Jan Morris evokes Trieste's modern history -- from the long period of wealth and stability under the Habsburgs, through the ambiguities of Fas-cism and the hardships of the Cold War. She has been going to Trieste for more than half a century and has come to see herself reflected in it: not just her interests and preoccupations -- cities, empires, ships and animals -- but her intimate convictions about such matters as patriotism, sex, civility and kindness. Trieste and the Meaning of Nowhere is the culmination of a singular career.
PUBLISHERS WEEKLY
With fluid, expressive prose, Welsh writer Morris (Lincoln) delivers an intriguing vision of the small seaside Italian city of Trieste. In an account that is part detailed history, part melancholy remembrance, Morris offers a vivid and loving description of a place and an eloquent reflection on growing old. In this slim volume, supposedly Morris's last, the author brilliantly weaves historic and personal memories (as the soldier James Morris, before her sex-change operation, she was stationed there during WWII), observations on love, lust, nationalism, exile and kindness, and a tender portrait of the oft-forgotten city. From glory to exile, from affluence to desertion, Morris shares the city's triumphs and hardships as one would the life story of an old and well-loved friend with affection, respect and a cheerful acceptance of little personality quirks.

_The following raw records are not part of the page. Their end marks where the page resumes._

First-principles data

Crystal & Symmetry & Theory & Result \\
\hline
HgPd5P & P4/mmm & DFT (r2SCAN) & ε_2 at 0.5 eV excluding the intraband (Drude) term 31; ε_2 at 0.75 eV excluding the intraband (Drude) term 38; ε_2 at 1 eV excluding the intraband (Drude) term 33; ε_2 at 1.25 eV excluding the intraband (Drude) term 29; ε_2 at 1.5 eV excluding the intraband (Drude) term 28; ε_2 at 2 eV excluding the intraband (Drude) term 21 \\
MoNb2Te6 & C2/m & r²SCAN+rVV10 & ε_2 at 3 eV excluding the intraband (Drude) term 12; ε_2 at 5 eV excluding the intraband (Drude) term 9.6 \\
Mo3W2V2 & C2/m & DFT (r2SCAN) & ε_2 at 0.5 eV excluding the intraband (Drude) term 58; ε_2 at 0.75 eV excluding the intraband (Drude) term 43; ε_2 at 1 eV excluding the intraband (Drude) term 41; ε_2 at 1.25 eV excluding the intraband (Drude) term 37; ε_2 at 1.5 eV excluding the intraband (Drude) term 33; ε_2 at 2 eV excluding the intraband (Drude) term 27 \\
ZnPd9Mg2 & P4/mmm & DFT (r2SCAN) & ε_2 at 0.5 eV excluding the intraband (Drude) term 94; ε_2 at 0.75 eV excluding the intraband (Drude) term 54; ε_2 at 1 eV excluding the intraband (Drude) term 24; ε_2 at 1.25 eV excluding the intraband (Drude) term 17; ε_2 at 1.5 eV excluding the intraband (Drude) term 17; ε_2 at 2 eV excluding the intraband (Drude) term 17 \\
bismuth monophosphide & C2/m & r²SCAN+rVV10 & ε_2 at 0.5 eV excluding the intraband (Drude) term 22; ε_2 at 0.75 eV excluding the intraband (Drude) term 15; ε_2 at 1 eV excluding the intraband (Drude) term 20; ε_2 at 1.25 eV excluding the intraband (Drude) term 14; ε_2 at 1.5 eV excluding the intraband (Drude) term 14; ε_2 at 2 eV excluding the intraband (Drude) term 9.8 \\
Ba2RhAg & R3m & r²SCAN+rVV10 & ε_2 at 3 eV excluding the intraband (Drude) term 6.7; ε_2 at 5 eV excluding the intraband (Drude) term 2.6 \\
Al3PdZr3Ge2 & P-62m & DFT (r2SCAN) & ε_2 at 0.5 eV excluding the intraband (Drude) term 56; ε_2 at 0.75 eV excluding the intraband (Drude) term 37; ε_2 at 1 eV excluding the intraband (Drude) term 28; ε_2 at 1.25 eV excluding the intraband (Drude) term 29; ε_2 at 1.5 eV excluding the intraband (Drude) term 22; ε_2 at 2 eV excluding the intraband (Drude) term 25 \\
BiSn3 & Fm-3m & r²SCAN+rVV10 & ε_2 at 3 eV excluding the intraband (Drude) term 7.5; ε_2 at 5 eV excluding the intraband (Drude) term 2.8 \\
WCrFeAl & F-43m & DFT (r2SCAN) & ε_2 at 0.5 eV excluding the intraband (Drude) term 54; ε_2 at 0.75 eV excluding the intraband (Drude) term 38; ε_2 at 1 eV excluding the intraband (Drude) term 30; ε_2 at 1.25 eV excluding the intraband (Drude) term 23; ε_2 at 1.5 eV excluding the intraband (Drude) term 26; ε_2 at 2 eV excluding the intraband (Drude) term 30 \\
Ti3MoB4 & Pm & DFT (r2SCAN) & ε_2 at 3 eV excluding the intraband (Drude) term 17; ε_2 at 5 eV excluding the intraband (Drude) term 11 \\
Au3Ca8As2 & Cmmm & DFT (r2SCAN) & ε_2 at 0.5 eV excluding the intraband (Drude) term 43; ε_2 at 0.75 eV excluding the intraband (Drude) term 27; ε_2 at 1 eV excluding the intraband (Drude) term 23; ε_2 at 1.25 eV excluding the intraband (Drude) term 12; ε_2 at 1.5 eV excluding the intraband (Drude) term 8.0; ε_2 at 2 eV excluding the intraband (Drude) term 3.5 \\
Ga7PtCa2 & P-4m2 & DFT (r2SCAN) & ε_2 at 3 eV excluding the intraband (Drude) term 17; ε_2 at 5 eV excluding the intraband (Drude) term 7.3 \\
ZrHfCS & P63mc & DFT (r2SCAN) & ε_2 at 3 eV excluding the intraband (Drude) term 8.6; ε_2 at 5 eV excluding the intraband (Drude) term 8.5 \\
PdIrLaSb2 & P4/nmm & DFT (r2SCAN) & ε_2 at 0.5 eV excluding the intraband (Drude) term 47; ε_2 at 0.75 eV excluding the intraband (Drude) term 23; ε_2 at 1 eV excluding the intraband (Drude) term 18; ε_2 at 1.25 eV excluding the intraband (Drude) term 15; ε_2 at 1.5 eV excluding the intraband (Drude) term 13; ε_2 at 2 eV excluding the intraband (Drude) term 11 \\
Ag3NiLa4 & P4/mmm & DFT (r2SCAN) & ε_2 at 0.5 eV excluding the intraband (Drude) term 62; ε_2 at 0.75 eV excluding the intraband (Drude) term 25; ε_2 at 1 eV excluding the intraband (Drude) term 18; ε_2 at 1.25 eV excluding the intraband (Drude) term 16; ε_2 at 1.5 eV excluding the intraband (Drude) term 14; ε_2 at 2 eV excluding the intraband (Drude) term 14 \\
Y3Au7Ge4 & C2/m & DFT (r2SCAN) & ε_2 at 3 eV excluding the intraband (Drude) term 15; ε_2 at 5 eV excluding the intraband (Drude) term 7.1 \\
NiNb3C & Cmcm & DFT (r2SCAN) & ε_2 at 3 eV excluding the intraband (Drude) term 18; ε_2 at 5 eV excluding the intraband (Drude) term 12 \\
Ga6CuLa & P4/mmm & DFT (r2SCAN) & ε_2 at 0.5 eV excluding the intraband (Drude) term 128; ε_2 at 0.75 eV excluding the intraband (Drude) term 59; ε_2 at 1 eV excluding the intraband (Drude) term 39; ε_2 at 1.25 eV excluding the intraband (Drude) term 30; ε_2 at 1.5 eV excluding the intraband (Drude) term 27; ε_2 at 2 eV excluding the intraband (Drude) term 24 \\
Al3Ag3Mg & R-3 & DFT (r2SCAN) & ε_2 at 0.5 eV excluding the intraband (Drude) term 41; ε_2 at 0.75 eV excluding the intraband (Drude) term 15; ε_2 at 1 eV excluding the intraband (Drude) term 15; ε_2 at 1.25 eV excluding the intraband (Drude) term 11; ε_2 at 1.5 eV excluding the intraband (Drude) term 10; ε_2 at 2 eV excluding the intraband (Drude) term 16 \\
PtRhCa2P2 & Pmc21 & DFT (r2SCAN) & ε_2 at 0.5 eV excluding the intraband (Drude) term 19; ε_2 at 0.75 eV excluding the intraband (Drude) term 9.0; ε_2 at 1 eV excluding the intraband (Drude) term 5.9; ε_2 at 1.25 eV excluding the intraband (Drude) term 11; ε_2 at 1.5 eV excluding the intraband (Drude) term 17; ε_2 at 2 eV excluding the intraband (Drude) term 14 \\
Ga5Mg3 & Cmcm & DFT (r2SCAN) & ε_2 at 0.5 eV excluding the intraband (Drude) term 38; ε_2 at 0.75 eV excluding the intraband (Drude) term 33; ε_2 at 1 eV excluding the intraband (Drude) term 37; ε_2 at 1.25 eV excluding the intraband (Drude) term 37; ε_2 at 1.5 eV excluding the intraband (Drude) term 40; ε_2 at 2 eV excluding the intraband (Drude) term 52 \\
Th3Ge2 & P4/mbm & DFT (r2SCAN) & ε_2 at 3 eV excluding the intraband (Drude) term 14; ε_2 at 5 eV excluding the intraband (Drude) term 8.6 \\
Pt2IrRh & I-4m2 & DFT (r2SCAN) & ε_2 at 3 eV excluding the intraband (Drude) term 14; ε_2 at 5 eV excluding the intraband (Drude) term 4.0 \\
AlVMn2 & P4/mmm & DFT (r2SCAN) & ε_2 at 0.5 eV excluding the intraband (Drude) term 12; ε_2 at 0.75 eV excluding the intraband (Drude) term 16; ε_2 at 1 eV excluding the intraband (Drude) term 25; ε_2 at 1.25 eV excluding the intraband (Drude) term 22; ε_2 at 1.5 eV excluding the intraband (Drude) term 20; ε_2 at 2 eV excluding the intraband (Drude) term 16 \\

Tossed between Italy, Austria, Yugoslavia and finally back to Italy, Trieste, once one of the greatest port cities in the world, is now a sleepy town on the "end of its Italian umbilical." Morris writes, "So it is with me, after a lifetime of describing the planet, and I look at Trieste now as I would look into a mirror.... Much of this little book, then, has been a self-description." Populated with the well-drawn ghosts of such luminaries as James Joyce, Sir Richard Francis Burton and other "exiles" who made the city their home for a time, Morris's "little book" is as exuberant as it is bittersweet, as resigned as it is wistful.